I’ve been thinking about the cloud for a long time now, and while there is no doubt that it is here to stay for the foreseeable future, I’ve been asking myself… so what?

I know that it is seen by some as heresy to question conventional wisdom, and today’s conventional wisdom says that everything needs to go to the cloud. However, what is the benefit and what is the point? What are organizations getting out of a move to the cloud – because after all it is surely only being done to provide a business benefit??

So, as I see it, organizations are getting the following benefits out of a cloud migration.

  • Consumption based costs / charging
  • Ability to flex up and down in scale as business dictates
  • Removal of the need to manage infrastructure
  • Removal of the need to implement a software lifecycle management regime
  • A change from capex to opex and associated tax benefits

But… if everyone does this then how is it a ‘competitive advantage’? As I see it, you either do this or you become irrelevant. However once everyone has done it then they are all the same again… so there might be a ‘first mover’ type of advantage, but beyond that you need to do it to remain competitive with everyone else… OR you need to do something entirely different.

Back in the 60’s companies knew they needed these new-fangled computer things… but  lots of smaller organizations couldn’t afford them… so along came the idea of a ‘bureau service’ that sold computing by the minute / hour.. exactly like a consumption model. Then as time went on, computing became cheaper, and more organizations could afford computing, but probably more importantly, they could not afford not to have THEIR OWN computing as the bureau services were not flexible enough, or did not provide a competitive advantage as everyone was doing the same thing.

Then, along came the idea of departmental computing with midrange systems using Unix or vendor specific operating systems like IBM’s System 36, 38, AS/400. These came into vogue because the ‘big iron’ in the corporate computing center wasn’t flexible enough, cost too much, took too long to do half a job (sounding familiar?).

Finally, along came desktop computing which gave the end user ultimate control, albeit with very little in the way of corporate control which turned out to be the biggest issue (data security, corporate licencing, support of different versions, different applications, etc etc). So as organizations worked to resolve these particular challenges, they took back more and more control until the idea of the end user having any real control became nonsensical.

#### What is being asked:
Using the text under study, explain why midrange systems for departmental computing came into vogue. Answer in one or two sentences.

#### Source data:
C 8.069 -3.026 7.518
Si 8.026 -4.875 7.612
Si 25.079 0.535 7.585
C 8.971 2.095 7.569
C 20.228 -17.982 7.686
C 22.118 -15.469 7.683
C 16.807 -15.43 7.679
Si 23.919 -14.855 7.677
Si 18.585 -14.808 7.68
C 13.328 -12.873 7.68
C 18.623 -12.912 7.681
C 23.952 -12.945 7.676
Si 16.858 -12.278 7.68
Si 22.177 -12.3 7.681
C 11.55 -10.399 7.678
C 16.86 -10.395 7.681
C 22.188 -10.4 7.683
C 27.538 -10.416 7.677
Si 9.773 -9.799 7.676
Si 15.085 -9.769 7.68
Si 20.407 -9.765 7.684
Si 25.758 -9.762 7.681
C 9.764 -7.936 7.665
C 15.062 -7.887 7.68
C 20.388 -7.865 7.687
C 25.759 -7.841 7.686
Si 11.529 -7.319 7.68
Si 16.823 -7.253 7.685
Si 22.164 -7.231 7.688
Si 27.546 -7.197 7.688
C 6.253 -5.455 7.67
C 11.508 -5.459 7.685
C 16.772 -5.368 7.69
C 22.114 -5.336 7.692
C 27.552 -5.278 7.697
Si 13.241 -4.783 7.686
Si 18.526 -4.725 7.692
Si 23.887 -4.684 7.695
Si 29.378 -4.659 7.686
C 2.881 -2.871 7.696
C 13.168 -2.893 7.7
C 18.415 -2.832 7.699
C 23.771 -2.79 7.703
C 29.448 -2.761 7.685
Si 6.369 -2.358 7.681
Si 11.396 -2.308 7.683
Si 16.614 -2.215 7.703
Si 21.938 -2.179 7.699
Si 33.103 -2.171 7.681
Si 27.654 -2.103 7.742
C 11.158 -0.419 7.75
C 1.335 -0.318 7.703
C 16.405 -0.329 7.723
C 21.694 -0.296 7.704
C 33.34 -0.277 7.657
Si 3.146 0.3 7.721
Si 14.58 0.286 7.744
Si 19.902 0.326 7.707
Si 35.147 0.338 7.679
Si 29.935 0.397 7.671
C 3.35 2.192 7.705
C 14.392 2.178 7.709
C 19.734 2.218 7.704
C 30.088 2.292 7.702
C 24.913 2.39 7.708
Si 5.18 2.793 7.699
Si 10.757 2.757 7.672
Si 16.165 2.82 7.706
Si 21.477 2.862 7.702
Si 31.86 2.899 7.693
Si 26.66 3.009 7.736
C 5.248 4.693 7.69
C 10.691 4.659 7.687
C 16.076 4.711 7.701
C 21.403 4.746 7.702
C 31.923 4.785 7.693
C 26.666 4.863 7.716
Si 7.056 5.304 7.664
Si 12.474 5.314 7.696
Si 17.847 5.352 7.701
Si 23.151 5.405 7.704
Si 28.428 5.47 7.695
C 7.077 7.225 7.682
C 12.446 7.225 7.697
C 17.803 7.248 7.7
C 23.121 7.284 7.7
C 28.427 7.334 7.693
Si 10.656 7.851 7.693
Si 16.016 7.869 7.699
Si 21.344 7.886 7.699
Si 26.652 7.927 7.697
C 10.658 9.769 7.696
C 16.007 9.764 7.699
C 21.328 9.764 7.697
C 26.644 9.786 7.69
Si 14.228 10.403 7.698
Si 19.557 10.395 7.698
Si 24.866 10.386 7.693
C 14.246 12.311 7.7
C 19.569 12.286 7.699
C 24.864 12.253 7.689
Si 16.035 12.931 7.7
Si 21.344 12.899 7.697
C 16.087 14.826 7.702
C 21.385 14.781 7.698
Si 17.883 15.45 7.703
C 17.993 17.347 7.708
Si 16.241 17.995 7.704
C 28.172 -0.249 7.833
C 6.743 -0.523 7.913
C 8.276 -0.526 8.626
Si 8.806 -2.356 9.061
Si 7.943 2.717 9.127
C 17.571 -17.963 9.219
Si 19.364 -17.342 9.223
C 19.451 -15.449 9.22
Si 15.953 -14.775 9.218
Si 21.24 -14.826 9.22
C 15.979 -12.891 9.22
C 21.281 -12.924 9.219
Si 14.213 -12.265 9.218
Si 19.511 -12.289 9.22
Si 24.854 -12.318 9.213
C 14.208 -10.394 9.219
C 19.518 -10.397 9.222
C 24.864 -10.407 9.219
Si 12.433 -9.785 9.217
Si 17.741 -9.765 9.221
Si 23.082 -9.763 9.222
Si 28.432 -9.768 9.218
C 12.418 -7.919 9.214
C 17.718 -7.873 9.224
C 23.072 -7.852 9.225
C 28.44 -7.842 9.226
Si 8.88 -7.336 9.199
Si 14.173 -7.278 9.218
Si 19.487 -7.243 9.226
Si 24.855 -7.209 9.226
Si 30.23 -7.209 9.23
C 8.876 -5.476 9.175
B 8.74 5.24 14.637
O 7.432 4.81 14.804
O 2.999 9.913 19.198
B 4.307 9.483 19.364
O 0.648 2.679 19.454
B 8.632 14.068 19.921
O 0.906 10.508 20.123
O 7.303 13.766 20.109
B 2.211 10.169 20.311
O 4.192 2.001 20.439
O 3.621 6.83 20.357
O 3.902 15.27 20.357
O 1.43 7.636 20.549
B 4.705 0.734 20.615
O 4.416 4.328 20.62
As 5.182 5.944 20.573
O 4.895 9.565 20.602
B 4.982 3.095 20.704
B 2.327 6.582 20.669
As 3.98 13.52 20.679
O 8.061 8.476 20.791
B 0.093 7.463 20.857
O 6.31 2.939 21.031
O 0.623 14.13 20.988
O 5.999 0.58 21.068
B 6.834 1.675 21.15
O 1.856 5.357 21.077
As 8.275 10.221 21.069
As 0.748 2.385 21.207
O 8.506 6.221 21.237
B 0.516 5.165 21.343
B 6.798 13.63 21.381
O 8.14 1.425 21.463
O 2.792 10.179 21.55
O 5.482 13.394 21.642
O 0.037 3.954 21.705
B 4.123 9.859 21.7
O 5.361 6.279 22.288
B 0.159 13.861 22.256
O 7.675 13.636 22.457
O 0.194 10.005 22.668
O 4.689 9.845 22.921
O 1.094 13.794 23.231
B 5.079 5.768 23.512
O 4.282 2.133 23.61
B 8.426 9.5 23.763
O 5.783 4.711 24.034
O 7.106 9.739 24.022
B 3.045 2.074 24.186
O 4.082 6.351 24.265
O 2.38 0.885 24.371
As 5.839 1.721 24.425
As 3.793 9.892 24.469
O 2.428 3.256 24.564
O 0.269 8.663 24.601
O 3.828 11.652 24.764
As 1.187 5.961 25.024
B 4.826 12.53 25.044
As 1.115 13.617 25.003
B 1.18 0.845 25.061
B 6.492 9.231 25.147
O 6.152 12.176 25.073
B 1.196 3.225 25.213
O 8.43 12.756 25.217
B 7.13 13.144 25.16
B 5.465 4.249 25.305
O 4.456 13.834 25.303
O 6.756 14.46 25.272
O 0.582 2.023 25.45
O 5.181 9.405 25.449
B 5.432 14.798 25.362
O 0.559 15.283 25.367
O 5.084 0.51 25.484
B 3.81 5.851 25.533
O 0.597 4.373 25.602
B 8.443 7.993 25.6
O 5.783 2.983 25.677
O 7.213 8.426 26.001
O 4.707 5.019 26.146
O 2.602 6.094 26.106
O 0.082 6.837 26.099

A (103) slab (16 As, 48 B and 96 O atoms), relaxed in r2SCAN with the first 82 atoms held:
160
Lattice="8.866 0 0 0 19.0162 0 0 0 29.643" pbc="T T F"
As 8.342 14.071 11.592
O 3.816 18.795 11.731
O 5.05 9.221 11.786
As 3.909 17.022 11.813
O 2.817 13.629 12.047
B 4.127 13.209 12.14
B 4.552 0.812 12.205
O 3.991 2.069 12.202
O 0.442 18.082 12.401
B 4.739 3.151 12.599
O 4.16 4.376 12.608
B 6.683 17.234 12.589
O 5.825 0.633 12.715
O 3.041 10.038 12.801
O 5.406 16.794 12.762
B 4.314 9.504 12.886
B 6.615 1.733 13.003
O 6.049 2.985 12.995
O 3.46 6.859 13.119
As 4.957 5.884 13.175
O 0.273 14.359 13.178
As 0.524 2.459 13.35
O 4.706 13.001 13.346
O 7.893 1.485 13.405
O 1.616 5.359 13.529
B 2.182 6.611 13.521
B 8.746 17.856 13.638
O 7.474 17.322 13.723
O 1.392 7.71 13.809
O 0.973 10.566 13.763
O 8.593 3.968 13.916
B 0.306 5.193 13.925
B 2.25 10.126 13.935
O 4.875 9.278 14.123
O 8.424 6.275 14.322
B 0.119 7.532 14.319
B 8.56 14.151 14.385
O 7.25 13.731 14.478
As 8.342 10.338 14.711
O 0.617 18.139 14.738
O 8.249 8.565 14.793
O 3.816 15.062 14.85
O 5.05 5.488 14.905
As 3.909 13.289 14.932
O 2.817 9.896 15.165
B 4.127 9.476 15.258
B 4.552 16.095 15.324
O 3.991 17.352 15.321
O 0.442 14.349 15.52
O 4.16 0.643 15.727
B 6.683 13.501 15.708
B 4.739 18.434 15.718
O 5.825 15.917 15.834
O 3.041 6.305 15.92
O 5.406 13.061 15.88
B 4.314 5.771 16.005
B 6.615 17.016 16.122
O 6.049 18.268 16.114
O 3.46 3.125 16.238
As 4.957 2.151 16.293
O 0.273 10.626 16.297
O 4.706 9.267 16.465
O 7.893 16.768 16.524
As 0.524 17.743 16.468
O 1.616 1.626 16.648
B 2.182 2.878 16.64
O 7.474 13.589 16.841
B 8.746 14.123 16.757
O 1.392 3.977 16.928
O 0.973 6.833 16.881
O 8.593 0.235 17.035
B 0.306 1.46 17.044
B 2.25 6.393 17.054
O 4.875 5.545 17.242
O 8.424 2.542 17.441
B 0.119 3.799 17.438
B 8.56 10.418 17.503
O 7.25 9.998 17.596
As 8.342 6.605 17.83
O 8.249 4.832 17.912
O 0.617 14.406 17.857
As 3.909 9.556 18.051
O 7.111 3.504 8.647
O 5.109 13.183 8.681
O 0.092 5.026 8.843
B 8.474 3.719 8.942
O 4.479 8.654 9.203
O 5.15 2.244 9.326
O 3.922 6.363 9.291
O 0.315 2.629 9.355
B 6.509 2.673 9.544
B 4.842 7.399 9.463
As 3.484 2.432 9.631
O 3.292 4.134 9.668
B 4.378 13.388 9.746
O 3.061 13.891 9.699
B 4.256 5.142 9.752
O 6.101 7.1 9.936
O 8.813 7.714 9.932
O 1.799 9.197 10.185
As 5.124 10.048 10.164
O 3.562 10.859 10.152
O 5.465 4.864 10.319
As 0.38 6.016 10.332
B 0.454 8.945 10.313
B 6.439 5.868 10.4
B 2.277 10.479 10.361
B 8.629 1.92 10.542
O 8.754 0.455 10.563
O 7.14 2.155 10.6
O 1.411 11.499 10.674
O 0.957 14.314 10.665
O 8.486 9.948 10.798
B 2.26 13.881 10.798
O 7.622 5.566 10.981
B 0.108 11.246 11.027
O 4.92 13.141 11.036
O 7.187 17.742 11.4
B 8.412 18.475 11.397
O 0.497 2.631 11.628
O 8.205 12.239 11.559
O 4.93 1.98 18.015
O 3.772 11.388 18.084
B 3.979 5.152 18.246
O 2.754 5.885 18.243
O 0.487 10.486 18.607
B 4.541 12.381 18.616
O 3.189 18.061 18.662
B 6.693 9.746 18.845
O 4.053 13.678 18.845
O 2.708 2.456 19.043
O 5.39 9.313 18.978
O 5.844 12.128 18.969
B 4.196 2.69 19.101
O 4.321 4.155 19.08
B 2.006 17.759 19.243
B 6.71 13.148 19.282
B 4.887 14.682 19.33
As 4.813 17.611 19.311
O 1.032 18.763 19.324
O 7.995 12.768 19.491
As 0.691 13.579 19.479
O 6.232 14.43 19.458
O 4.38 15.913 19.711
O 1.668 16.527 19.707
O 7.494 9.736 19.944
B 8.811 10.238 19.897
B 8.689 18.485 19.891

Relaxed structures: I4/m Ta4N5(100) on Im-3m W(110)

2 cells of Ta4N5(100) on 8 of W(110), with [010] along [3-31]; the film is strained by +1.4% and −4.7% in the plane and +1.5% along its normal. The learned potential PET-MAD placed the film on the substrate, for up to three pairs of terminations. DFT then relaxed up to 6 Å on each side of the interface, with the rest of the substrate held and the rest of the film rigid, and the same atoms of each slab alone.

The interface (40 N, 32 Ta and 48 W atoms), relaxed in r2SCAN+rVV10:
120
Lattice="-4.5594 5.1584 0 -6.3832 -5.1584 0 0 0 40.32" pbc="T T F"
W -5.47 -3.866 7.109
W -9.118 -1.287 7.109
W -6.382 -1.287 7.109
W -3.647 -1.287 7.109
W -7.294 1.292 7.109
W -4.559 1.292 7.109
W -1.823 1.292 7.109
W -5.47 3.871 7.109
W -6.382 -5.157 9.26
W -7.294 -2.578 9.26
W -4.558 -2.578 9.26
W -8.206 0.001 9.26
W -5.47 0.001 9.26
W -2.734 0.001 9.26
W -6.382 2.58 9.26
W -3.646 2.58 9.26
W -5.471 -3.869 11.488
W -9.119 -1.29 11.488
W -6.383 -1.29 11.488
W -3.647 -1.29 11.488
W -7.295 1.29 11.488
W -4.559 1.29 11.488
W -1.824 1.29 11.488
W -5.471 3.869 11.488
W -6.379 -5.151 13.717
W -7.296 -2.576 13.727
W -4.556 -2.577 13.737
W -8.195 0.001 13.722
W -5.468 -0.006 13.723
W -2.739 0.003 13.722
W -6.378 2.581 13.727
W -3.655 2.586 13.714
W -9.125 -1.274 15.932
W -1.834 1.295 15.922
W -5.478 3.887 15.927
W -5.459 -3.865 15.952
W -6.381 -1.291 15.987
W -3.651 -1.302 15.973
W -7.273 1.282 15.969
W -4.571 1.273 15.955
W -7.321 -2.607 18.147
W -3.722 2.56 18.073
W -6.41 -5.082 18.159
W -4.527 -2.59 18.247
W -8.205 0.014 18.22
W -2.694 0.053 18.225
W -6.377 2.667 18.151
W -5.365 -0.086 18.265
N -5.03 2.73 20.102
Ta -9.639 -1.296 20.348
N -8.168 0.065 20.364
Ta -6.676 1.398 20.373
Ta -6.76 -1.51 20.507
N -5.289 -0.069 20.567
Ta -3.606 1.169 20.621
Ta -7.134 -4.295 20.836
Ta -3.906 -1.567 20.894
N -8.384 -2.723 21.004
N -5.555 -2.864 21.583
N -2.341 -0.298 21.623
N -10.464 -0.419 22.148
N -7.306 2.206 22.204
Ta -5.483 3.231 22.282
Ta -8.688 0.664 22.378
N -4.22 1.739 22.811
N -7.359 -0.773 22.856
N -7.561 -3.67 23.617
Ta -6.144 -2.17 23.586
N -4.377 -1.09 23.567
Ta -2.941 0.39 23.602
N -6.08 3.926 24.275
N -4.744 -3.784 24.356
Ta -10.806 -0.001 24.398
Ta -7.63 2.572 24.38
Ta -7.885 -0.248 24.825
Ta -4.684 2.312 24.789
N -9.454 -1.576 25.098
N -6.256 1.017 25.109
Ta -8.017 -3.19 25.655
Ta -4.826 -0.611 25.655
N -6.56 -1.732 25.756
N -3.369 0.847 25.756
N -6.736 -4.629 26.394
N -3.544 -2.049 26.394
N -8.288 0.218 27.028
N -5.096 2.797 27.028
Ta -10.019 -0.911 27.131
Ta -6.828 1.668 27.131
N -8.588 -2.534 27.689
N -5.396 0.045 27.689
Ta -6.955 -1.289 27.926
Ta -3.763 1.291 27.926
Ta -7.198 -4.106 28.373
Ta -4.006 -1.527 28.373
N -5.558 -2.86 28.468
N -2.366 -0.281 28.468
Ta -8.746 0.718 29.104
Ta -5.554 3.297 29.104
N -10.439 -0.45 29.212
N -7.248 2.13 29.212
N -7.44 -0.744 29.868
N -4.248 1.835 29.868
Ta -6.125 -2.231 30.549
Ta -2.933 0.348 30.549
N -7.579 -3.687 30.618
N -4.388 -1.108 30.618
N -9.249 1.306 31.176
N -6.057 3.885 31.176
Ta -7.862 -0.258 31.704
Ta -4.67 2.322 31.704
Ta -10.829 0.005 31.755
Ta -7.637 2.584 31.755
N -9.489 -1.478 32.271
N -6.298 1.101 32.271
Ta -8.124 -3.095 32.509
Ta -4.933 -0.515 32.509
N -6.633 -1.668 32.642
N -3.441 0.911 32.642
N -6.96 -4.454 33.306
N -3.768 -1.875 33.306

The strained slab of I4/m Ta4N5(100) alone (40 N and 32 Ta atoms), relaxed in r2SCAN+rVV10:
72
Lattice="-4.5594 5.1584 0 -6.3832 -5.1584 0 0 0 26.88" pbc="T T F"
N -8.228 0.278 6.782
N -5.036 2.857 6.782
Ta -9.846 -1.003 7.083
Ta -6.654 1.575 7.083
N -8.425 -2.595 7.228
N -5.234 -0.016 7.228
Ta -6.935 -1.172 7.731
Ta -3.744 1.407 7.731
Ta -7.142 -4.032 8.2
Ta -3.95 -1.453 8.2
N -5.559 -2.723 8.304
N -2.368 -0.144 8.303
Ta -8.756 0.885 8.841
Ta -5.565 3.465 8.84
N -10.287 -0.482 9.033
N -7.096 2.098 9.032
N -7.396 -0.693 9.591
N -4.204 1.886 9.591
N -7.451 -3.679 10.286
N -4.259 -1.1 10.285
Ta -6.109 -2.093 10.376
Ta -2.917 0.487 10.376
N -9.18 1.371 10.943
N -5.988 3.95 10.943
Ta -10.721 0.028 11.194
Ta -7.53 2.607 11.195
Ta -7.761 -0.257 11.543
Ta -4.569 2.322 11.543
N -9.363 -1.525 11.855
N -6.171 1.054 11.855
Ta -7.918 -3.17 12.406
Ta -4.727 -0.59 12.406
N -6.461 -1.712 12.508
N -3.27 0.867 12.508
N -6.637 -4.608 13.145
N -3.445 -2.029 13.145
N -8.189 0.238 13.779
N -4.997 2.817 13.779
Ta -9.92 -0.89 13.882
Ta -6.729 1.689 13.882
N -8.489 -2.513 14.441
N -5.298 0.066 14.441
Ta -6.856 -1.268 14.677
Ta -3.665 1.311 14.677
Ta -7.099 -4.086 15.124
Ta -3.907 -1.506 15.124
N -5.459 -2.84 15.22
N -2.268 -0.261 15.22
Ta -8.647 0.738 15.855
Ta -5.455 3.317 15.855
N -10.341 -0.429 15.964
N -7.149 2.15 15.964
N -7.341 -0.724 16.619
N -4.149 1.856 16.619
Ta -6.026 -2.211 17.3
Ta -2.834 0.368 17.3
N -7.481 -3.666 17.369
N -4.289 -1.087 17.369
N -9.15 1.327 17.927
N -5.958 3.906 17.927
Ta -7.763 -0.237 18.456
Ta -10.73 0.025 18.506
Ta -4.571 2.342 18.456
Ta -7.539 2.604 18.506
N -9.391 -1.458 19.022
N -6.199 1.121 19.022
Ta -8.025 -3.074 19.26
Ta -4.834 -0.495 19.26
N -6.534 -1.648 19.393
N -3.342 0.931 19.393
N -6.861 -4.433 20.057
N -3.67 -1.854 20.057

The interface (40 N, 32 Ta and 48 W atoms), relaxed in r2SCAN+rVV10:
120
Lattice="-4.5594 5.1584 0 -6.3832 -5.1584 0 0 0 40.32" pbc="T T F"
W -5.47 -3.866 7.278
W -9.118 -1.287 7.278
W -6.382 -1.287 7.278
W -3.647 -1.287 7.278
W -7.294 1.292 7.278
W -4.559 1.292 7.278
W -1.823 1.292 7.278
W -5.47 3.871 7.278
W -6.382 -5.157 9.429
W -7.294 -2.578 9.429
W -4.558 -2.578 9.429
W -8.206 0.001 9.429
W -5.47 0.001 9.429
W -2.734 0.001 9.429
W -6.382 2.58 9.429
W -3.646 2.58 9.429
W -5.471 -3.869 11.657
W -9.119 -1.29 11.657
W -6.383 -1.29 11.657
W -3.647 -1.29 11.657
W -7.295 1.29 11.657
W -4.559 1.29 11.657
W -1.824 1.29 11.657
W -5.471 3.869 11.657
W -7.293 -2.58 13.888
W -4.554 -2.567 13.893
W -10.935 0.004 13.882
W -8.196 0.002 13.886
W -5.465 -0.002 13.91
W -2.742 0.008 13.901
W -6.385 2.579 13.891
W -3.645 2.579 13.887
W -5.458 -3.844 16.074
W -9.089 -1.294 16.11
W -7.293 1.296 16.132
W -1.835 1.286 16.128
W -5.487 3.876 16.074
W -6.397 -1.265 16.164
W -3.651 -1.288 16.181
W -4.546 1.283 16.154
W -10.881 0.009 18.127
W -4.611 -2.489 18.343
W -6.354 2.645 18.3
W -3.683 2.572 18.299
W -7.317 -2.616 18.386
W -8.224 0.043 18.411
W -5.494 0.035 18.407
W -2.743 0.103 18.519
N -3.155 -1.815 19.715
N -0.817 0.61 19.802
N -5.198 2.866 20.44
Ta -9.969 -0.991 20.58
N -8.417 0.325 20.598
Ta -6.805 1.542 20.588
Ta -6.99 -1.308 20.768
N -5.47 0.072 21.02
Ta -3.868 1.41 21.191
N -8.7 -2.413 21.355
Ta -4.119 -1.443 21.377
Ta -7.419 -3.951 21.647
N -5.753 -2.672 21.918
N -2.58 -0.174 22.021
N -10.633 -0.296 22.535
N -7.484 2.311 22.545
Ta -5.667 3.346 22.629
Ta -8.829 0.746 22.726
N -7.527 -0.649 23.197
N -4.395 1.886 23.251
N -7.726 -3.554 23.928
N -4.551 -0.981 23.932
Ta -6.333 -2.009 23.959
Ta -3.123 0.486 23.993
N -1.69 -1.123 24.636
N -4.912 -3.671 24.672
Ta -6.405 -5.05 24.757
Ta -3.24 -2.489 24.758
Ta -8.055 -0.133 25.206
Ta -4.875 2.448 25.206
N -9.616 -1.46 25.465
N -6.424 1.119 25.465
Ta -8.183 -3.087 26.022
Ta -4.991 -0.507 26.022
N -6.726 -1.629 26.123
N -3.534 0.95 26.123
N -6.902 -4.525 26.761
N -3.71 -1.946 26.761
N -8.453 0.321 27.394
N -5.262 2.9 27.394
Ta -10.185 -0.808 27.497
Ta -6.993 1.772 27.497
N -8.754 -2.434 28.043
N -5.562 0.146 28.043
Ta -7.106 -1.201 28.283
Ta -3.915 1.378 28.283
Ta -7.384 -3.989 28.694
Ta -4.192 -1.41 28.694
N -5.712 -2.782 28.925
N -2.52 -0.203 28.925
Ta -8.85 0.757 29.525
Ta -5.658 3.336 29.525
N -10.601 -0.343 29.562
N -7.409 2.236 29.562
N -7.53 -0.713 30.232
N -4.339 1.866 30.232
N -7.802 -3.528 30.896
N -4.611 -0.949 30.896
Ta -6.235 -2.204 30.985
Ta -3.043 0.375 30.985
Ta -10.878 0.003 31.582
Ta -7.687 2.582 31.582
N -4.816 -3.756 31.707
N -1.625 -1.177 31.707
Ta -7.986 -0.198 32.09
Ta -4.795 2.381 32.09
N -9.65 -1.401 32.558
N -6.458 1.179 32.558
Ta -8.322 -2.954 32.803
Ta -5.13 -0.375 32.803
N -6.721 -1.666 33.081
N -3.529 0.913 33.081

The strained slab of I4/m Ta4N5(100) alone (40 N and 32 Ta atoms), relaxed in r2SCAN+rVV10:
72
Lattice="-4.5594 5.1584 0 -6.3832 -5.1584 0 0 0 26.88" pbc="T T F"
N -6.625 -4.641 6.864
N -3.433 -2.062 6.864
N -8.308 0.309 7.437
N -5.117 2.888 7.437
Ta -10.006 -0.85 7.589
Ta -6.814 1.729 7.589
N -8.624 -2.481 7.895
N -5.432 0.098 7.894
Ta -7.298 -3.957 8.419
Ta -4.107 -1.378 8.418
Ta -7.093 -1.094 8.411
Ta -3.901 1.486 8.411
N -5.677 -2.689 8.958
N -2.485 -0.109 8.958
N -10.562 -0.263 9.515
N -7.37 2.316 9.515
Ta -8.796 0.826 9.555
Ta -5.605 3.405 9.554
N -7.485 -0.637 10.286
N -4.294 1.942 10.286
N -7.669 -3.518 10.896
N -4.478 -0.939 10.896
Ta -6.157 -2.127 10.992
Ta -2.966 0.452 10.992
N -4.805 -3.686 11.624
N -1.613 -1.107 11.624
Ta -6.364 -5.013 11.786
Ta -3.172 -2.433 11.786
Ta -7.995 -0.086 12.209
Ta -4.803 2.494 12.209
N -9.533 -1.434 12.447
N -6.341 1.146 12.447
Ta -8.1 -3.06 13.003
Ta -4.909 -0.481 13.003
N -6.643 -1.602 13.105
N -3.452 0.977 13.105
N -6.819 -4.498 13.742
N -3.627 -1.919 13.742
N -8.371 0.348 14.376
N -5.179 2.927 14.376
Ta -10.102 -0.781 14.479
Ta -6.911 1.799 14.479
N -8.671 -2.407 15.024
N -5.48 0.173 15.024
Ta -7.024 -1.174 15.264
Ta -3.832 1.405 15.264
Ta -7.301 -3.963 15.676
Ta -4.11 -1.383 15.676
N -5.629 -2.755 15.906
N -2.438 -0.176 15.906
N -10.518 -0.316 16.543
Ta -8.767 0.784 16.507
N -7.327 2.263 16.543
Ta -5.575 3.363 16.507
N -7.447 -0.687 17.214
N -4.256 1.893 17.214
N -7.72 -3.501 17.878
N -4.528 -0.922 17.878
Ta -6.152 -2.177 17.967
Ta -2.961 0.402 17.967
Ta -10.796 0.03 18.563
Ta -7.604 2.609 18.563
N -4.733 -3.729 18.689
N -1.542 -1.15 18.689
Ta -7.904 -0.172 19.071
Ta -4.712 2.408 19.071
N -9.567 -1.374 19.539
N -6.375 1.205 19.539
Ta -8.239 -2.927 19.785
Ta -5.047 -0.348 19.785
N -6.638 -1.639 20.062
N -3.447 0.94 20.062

#### Solution to this exercise:
Midrange systems came into vogue because the "big iron" in the corporate computing center wasn't flexible enough, cost too much and took too long to do half a job.